Water towers were once very common, much like grain elevators, before they were slowly torn down as communities developed better water systems through the 20th century.
Gleichen itself came into being when the Canadian Pacific Railway’s transcontinental line came through in the early-1880s. The new community was a staging point for rail travel and a service centre for the Indigenous of the area and the settlers coming in. One issue with Gleichen though, was that it was not located near a reliable source of water, and it was not slated for inclusion in any irrigation projects.
In 1910, the community had 500 residents and one of the first initiatives of the new town council was to get a more sophisticated water and sewer system for the community and its citizens.
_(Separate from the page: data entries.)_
Simulation summary

crystal & space group & case & functional & remark & result \\
\hline
a-InGaZnO (In:Ga:Zn = 5:1:3) & - & O atom (bonded to 2 In and 1 Zn; to 2 In and 2 Zn without the defect; 3.53 Å from the defect) at an O vacancy (charge +2; the missing O was bonded to 1 Ga and 2 Zn; nearest metals Zn at 2.4 Å, Zn at 2.5 Å, Ga at 2.7 Å, In at 2.9 Å and Ga at 3.4 Å) & DFT-r2SCAN & not checked against measurements; a learned potential made the glass; without the cell's charged background, about 0.2 eV higher per unit of positive charge; with the core hole its sign may differ & initial-state O 1s binding-energy shift (relative to its element's mean in the defect-free film) -0.07 eV; initial-state O 1s binding-energy shift (relative to the same atom without the defect) -0.06 eV \\
isolated neutral Mn–Ni atom pair & - & lowest electronic state found, relative to the separate atoms & scalar-relativistic Hartree-Fock & not checked against measurements & interaction energy (2 Å apart) 2.967 eV \\
rs-GaN with 16.7 cation% Mg and 8.33 cation% Nb & - & stress-free, one quasi-random Ga36Mg8Nb4N48 cell & r²SCAN+rVV10 & not checked against measurements & lattice constant a 4.259 Å \\
4H-SiC & P6_3mc & substitutional Cd on the Si site (CdSi), on the hexagonal site of Si, net spin 3 μB at charge +1 and 2 μB at charge 0 & HISS & such barriers missed their lab check, and real ones can be far lower & classical capture barrier from the configuration-coordinate curves (hole capture at charge 0) 0.18 eV; Marcus capture barrier (hole capture at charge 0) 0.13 eV \\
dangling-bond center P2O≡In• near the interface between HfO2 and an In-terminated InP(001) substrate & - & 0.9 Å into the InP from interface 2, the lower cation-terminated (001) face of InP against HfO2, total charge 0, reaction: In• + H2 → In-H + H & RPBE & one path at one site in one model; the released atom ends up bonded, not free; not checked against measurements & reverse barrier 0.38 eV \\
aqueous-phase reaction between H2O and Si(OH)3(OGe(OH)3) producing Si(OH)4 and Ge(OH)4 & - & undissociated molecules at 1 mol/L in pure water, no explicit solvent & r²SCAN-D4/SMD//B3LYP-D4 & checked against only a few measurements & Gibbs energy of reaction at 25 °C -5.4 kJ/mol \\
wurtzite-type AlN with scandium substituted on 8.33% of the cation sites & - & (0001) film at +2% biaxial strain, one quasi-random Al44Sc4N48 cell, single domain & DFT-PBEsol & not checked against measurements & elastic constant C11 323 GPa; elastic constant C12 117 GPa; elastic constant C13 114 GPa; elastic constant C33 246 GPa; elastic constant C44 115 GPa \\
isolated neutral La–Hf atom pair & - & lowest electronic state found, head-on collision, by centre-of-mass energy & scalar-relativistic r²SCAN & not checked against measurements; r2SCAN's free La atom has a configuration that isn't the lowest in CCSD(T); lacks spin-orbit coupling, which matters here & distance of closest approach (at 1 eV) 2.001 Å; distance of closest approach (at 3 eV) 1.915 Å; distance of closest approach (at 10 eV) 1.744 Å; distance of closest approach (at 30 eV) 1.525 Å; distance of closest approach (at 100 eV) 1.249 Å \\
gas-phase reaction Al(dmap)Cl2 → Al(CH3)Cl2 + CH3N(CH3)CH2CHO & - & dmap: 1-dimethylamino-2-propoxide & RPBE//PBE0-D3(BJ) & not checked against measurements & reaction enthalpy at 298 K 205.0 kJ/mol \\
substitutional nitrogen impurity (N_O) in amorphous In-Ga-Zn-O of composition In:Ga:Zn = 3:1:2 & - & at an O site originally bonded to Ga at 1.85 Å, Zn at 2.02 Å, Zn at 2.05 Å, In at 2.11 Å & DD-PBE0 & a learned potential made the glass; not checked against measurements, and a related check on crystals missed; one site in one model & reaction energy of filling the O vacancy (negative if favourable) (from ½N2, charge 0 when empty and -1 when filled, Fermi level at the conduction band minimum) 0.70 eV; reaction energy of filling the O vacancy (negative if favourable) (from ½N2, charge +2 when empty and -1 when filled, Fermi level at the conduction band minimum) 0.64 eV \\
AlTi & P4/mmm & N hopping between interstitial positions, in the fastest direction, within the (001) plane, under 1 bar of N2, as if the solution stayed dilute and no compound formed & PBEsol + harmonic transition-state theory on rescaled r²SCAN geometries and vibrations & not checked against measurements; run without spin, though r2SCAN would give the crystal moments; reaching this path from the most stable site may cost more; beyond the dilute limit, so only a formal value & log10 of the permeability in atoms/(m s) (100 °C) 21.8; log10 of the permeability in atoms/(m s) (400 °C) 20.0; log10 of the permeability in atoms/(m s) (800 °C) 19.2 \\
clean tungsten (110) surface & - & reaction OMe* + H* → MeOH (ligand's removal by adsorbed hydrogen; following MeOH → OMe* + H*), 1.13 nm² cell & r²SCAN+rVV10 & - & Bader charge of the reacting O atom at the transition state -1.18 e; Bader charge of the reacting H atom at the transition state 0.26 e \\
Ru(cyclo[CCHCHCHCH]) adsorbed on Ru/Si-terminated CsCl-type RuSi(110) & - & - & r²SCAN+rVV10//rev-vdW-DF2 & the same calculation in rev-vdW-DF2 missed its lab check & formation energy (against Ru(s), CH4(g) and H2(g)) 6.89 eV \\
hydroxylated α-cristobalite SiO2(101) with 4.9 single silanols per nm² & - & reaction O-SiMe3* + ZrCp(NMe2)3 → O-Zr(C5H5)(NMe2)2* + SiMe3(NMe2) (inhibitor's displacement; following O-H* + SiMe3(NMe2) → O-SiMe3* + HNMe2; the grafted Si is bonded to one O of the surface), 1.63 nm² cell & r²SCAN+rVV10 & - & length of the new Zr-O bond in the product 1.99 Å \\
polar orthorhombic (Pca21) ZrO2 with Mg on 3.12% of the cation sites and W on 3.12% of the cation sites & - & stress-free, one quasi-random Zr30MgWO64 cell & DFT-HSE06 & not checked against measurements & lattice constant a 5.268 Å; lattice constant b 5.048 Å; lattice constant c 5.078 Å \\
GaHf & Pbcm & r2SCAN structure, axes c < b < a & LAK + Boltzmann transport with a constant mean free path & not checked against measurements & transverse orbital magnetoresistance Δρ/ρ (averaged over three axes, with field times mean free path at 100 T nm) 2.4 %; transverse orbital magnetoresistance Δρ/ρ (averaged over three axes, with field times mean free path at 1000 T nm) 62 %; longitudinal orbital magnetoresistance Δρ/ρ (averaged over three axes, with field times mean free path at 100 T nm) 1.1 %; longitudinal orbital magnetoresistance Δρ/ρ (averaged over three axes, with field times mean free path at 1000 T nm) 17 % \\
gas-phase reaction HfI4 + Si(OH)(OSiH3)3 → Hf(OSi(OSiH3)3)I3 + HI & - & second reactant: a molecular model of a lone silanol; surface modeled: silica & ωB97X-D3(BJ) & - & Hf-I distance (reacting bond in the first reactant) 2.64 Å; Hf-I Mayer bond order (reacting bond in the first reactant) 1.26; Hirshfeld charge on the Hf in the first reactant 0.39 e; H-O distance (reacting bond in the second reactant) 0.96 Å; H-O Mayer bond order (reacting bond in the second reactant) 0.93 \\
five-coordinate site of GaF3(01-12) & - & ligand transfer F* + Al(CH3)3 → CH3* + AlF(CH3)2, which hands CH3 to a top Ga atom (originally bonded to 5 F), 2.01 nm² cell & r²SCAN+rVV10 & not checked against measurements; a ligand has nearly transferred in the adsorbed state & adsorption energy before reaction (negative if bound) -2.54 eV \\
Rh & Fm-3m & substitutional vanadium dopant & RPBE & the same calculation in PBEsol missed its lab check & isotropic principal value of the elastic dipole (positive if it expands the crystal) -1.5 eV \\
isolated slab with 2 metal-atom layers built from bulk P21/c Hf0.5Zr0.5O2 in the (111) orientation & - & Hf and Zr in alternate planes, in-plane lattice relaxed, with areas as cut, bare & r²SCAN+rVV10 & not checked against measurements; the film left that phase as it relaxed, and what it became depends on the search & lower principal in-plane strain from the bulk's lattice (positive if tensile) -14.14 %; higher principal in-plane strain from the bulk's lattice (positive if tensile) -5.06 %; energy gained by relaxing the in-plane lattice 380.8 meV per cation \\
Al0.75Sc0.25N in the sodium chloride structure with Be occupying 4.17% of the cation positions and O occupying 4.17% of the anion positions & - & stress-free, one quasi-random Al34Sc12Be2N46O2 cell & r²SCAN+rVV10 & - & effective coordination number of Al 5.8; mean bond length of Al 2.050 Å; effective coordination number of Sc 5.9; mean bond length of Sc 2.148 Å; effective coordination number of Be 3.0; mean bond length of Be 1.731 Å \\
the gas-phase dissociative ionization e⁻ + IrF3(NH2) → IrF2(NH2) + F⁺ + 2 e⁻ & - & - & ωB97M-V//ωB97X-D3(BJ) & not checked against measurements & thermochemical threshold energy at 0 K 21.00 eV \\
slab model of the antipolar orthorhombic Pbca ZrO2 (210) surface (free-standing, 5 cation layers) & - & indexed on a 10.1 × 5.3 × 5.1 Å cell, bare & r²SCAN+rVV10 & not checked against measurements & mean bond length in cation layer 1 (counted from the face with the higher vacuum level) 2.051 Å; mean bond length in cation layer 2 (counted from the face with the higher vacuum level) 2.152 Å; mean bond length in cation layer 3 (counted from the face with the higher vacuum level) 2.147 Å; mean bond length in cation layer 4 (counted from the face with the higher vacuum level) 2.145 Å; mean bond length in cation layer 5 (counted from the face with the higher vacuum level) 2.077 Å \\
amorphous HfO2 with 6.7 OH per nm² & - & inhibitor layer of 1-hexyne (bound by BuCCH + OH* → C6H9* + H2O), 1.19 nm² cell & rev-vdW-DF2//r²SCAN+rVV10 & r2SCAN+rVV10 missed its lab check on layers' densities and losses; one patch of a glass that a learned potential made; the full layer is unfavourable at 200 °C and 100 Pa & reaction energy per added molecule (from 4.2 to 5 per nm²) 0.79 eV; reaction energy per added molecule (from 5 to 5.9 per nm²) 1.13 eV \\
polar orthorhombic (Pca21) ZrO2 with Sc on 6.25% of the cation sites and compensating vacancies on 1.56% of the O sites & - & clamped to the polar phase's (001) plane at +3% biaxial strain, in its own lowest orientation, one quasi-random Zr30Sc2O63 cell & DFT-r2SCAN & not checked against measurements & shortest edge of the pseudocubic cell 4.989 Å; middle edge of the pseudocubic cell 5.223 Å; longest edge of the pseudocubic cell 5.434 Å \\
GaAs & F-43m & Si_As at the Ga core of the 30° Shockley partial dislocation, Burgers vector 1/6⟨112⟩, line along ⟨110⟩, glide plane (111), core structure: glide set, with its core atoms paired along the line, one defect per 16.0 Å of line & HSE06 on r²SCAN geometries & the same calculation in r2SCAN missed its lab check in Si; includes the potential of a charged line, which depends on the cell & binding energy to the dislocation (positive if they attract, Fermi level 0.42 eV above the valence band) 0.55 eV; binding energy to the dislocation (positive if they attract, Fermi level 1.27 eV above the valence band) 0.02 eV \\
Ru substituting for one Ti atom at a depth of 1.8 Å in Si-terminated C54 TiSi2(111) & - & axes a < b < c & rev-vdW-DF2 & the clean surface is partly reconstructed & height of Ru above the clean surface's top atoms -2.13 Å; displacement of Ru from the lattice site 0.37 Å; distance from Ru to the nearest Si 2.43 Å; Bader charge of Ru -0.74 e; largest displacement of a host atom 0.24 Å \\
CoSi2 & Fm-3m & Li diffusing by the vacancy mechanism, on Si's site, paired with a vacancy of Si & optB86b-vdW on r²SCAN geometries & not checked against measurements & solute-vacancy binding energy (positive if they attract) 0.10 eV \\
PdScSi & Pnma & r2SCAN structure, axes b < a < c & HSE06 + Boltzmann transport with a constant mean free path & not checked against measurements & transverse orbital magnetoresistance Δρ/ρ (averaged over three axes, with field times mean free path at 100 T nm) 1.2 %; transverse orbital magnetoresistance Δρ/ρ (averaged over three axes, with field times mean free path at 1000 T nm) 40 %; longitudinal orbital magnetoresistance Δρ/ρ (averaged over three axes, with field times mean free path at 100 T nm) 0.66 %; longitudinal orbital magnetoresistance Δρ/ρ (averaged over three axes, with field times mean free path at 1000 T nm) 18 % \\
Sc3As2 & Pnma & r2SCAN structure, axes b < a < c & LAK & - & ballistic conductance per area (across the (111) plane) 0.306 ×10¹⁵ S/m² \\
amorphous In-Ga-Zn oxide (In:Ga:Zn = 4:1:1) & - & O atom (neighbours In at 2.05 Å (which has 5 O), In at 2.11 Å (6 O), Zn at 2.16 Å (5 O), In at 2.19 Å (6 O)), defect-free, quenched sample 3, 1 eV broadening, energy scale calibrated to ZnO's measured peak & r²SCAN with half a core hole & not checked against measurements; a learned potential made the glass & peak cross-section of the O K-edge absorption (1st of 3 peaks) 0.99 Mb; peak cross-section of the O K-edge absorption (2nd of 3 peaks) 0.83 Mb; peak cross-section of the O K-edge absorption (3rd of 3 peaks) 0.49 Mb \\
the reaction SiHBr3* → SiHBr2* + Br* on Mo(110) & - & - & r²SCAN+rVV10//rev-vdW-DF2 & the same calculation in rev-vdW-DF2 missed its lab check; it probably has a faster way to split & activation barrier from the adsorbed reactant 0.03 eV; energy of the transition state relative to the gas-phase reactant -1.05 eV \\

In order to make the water tower, the Des Moines Bridge & Iron Company out of Pittsburgh to construct a water tower for the town. The company had built many water towers in Alberta already and was a popular company for communities to hire.
The work began quickly and the water tower was completed in 1911. The water tower then began to provide water not only for the inhabitants of Gleichen and the inhabitants of the nearby Blackfoot reserve.
The water tower would remain in use for the next six decades, well into the 1970s when a more advanced water and sewer system came into the community. While the use of the tower for a water reservoir would end at that point, the water tower itself would not disappear.
As one of the last surviving water towers in Alberta, the water tower in Gleichen was listed as a Provincial Historic Resource on April 15, 2008.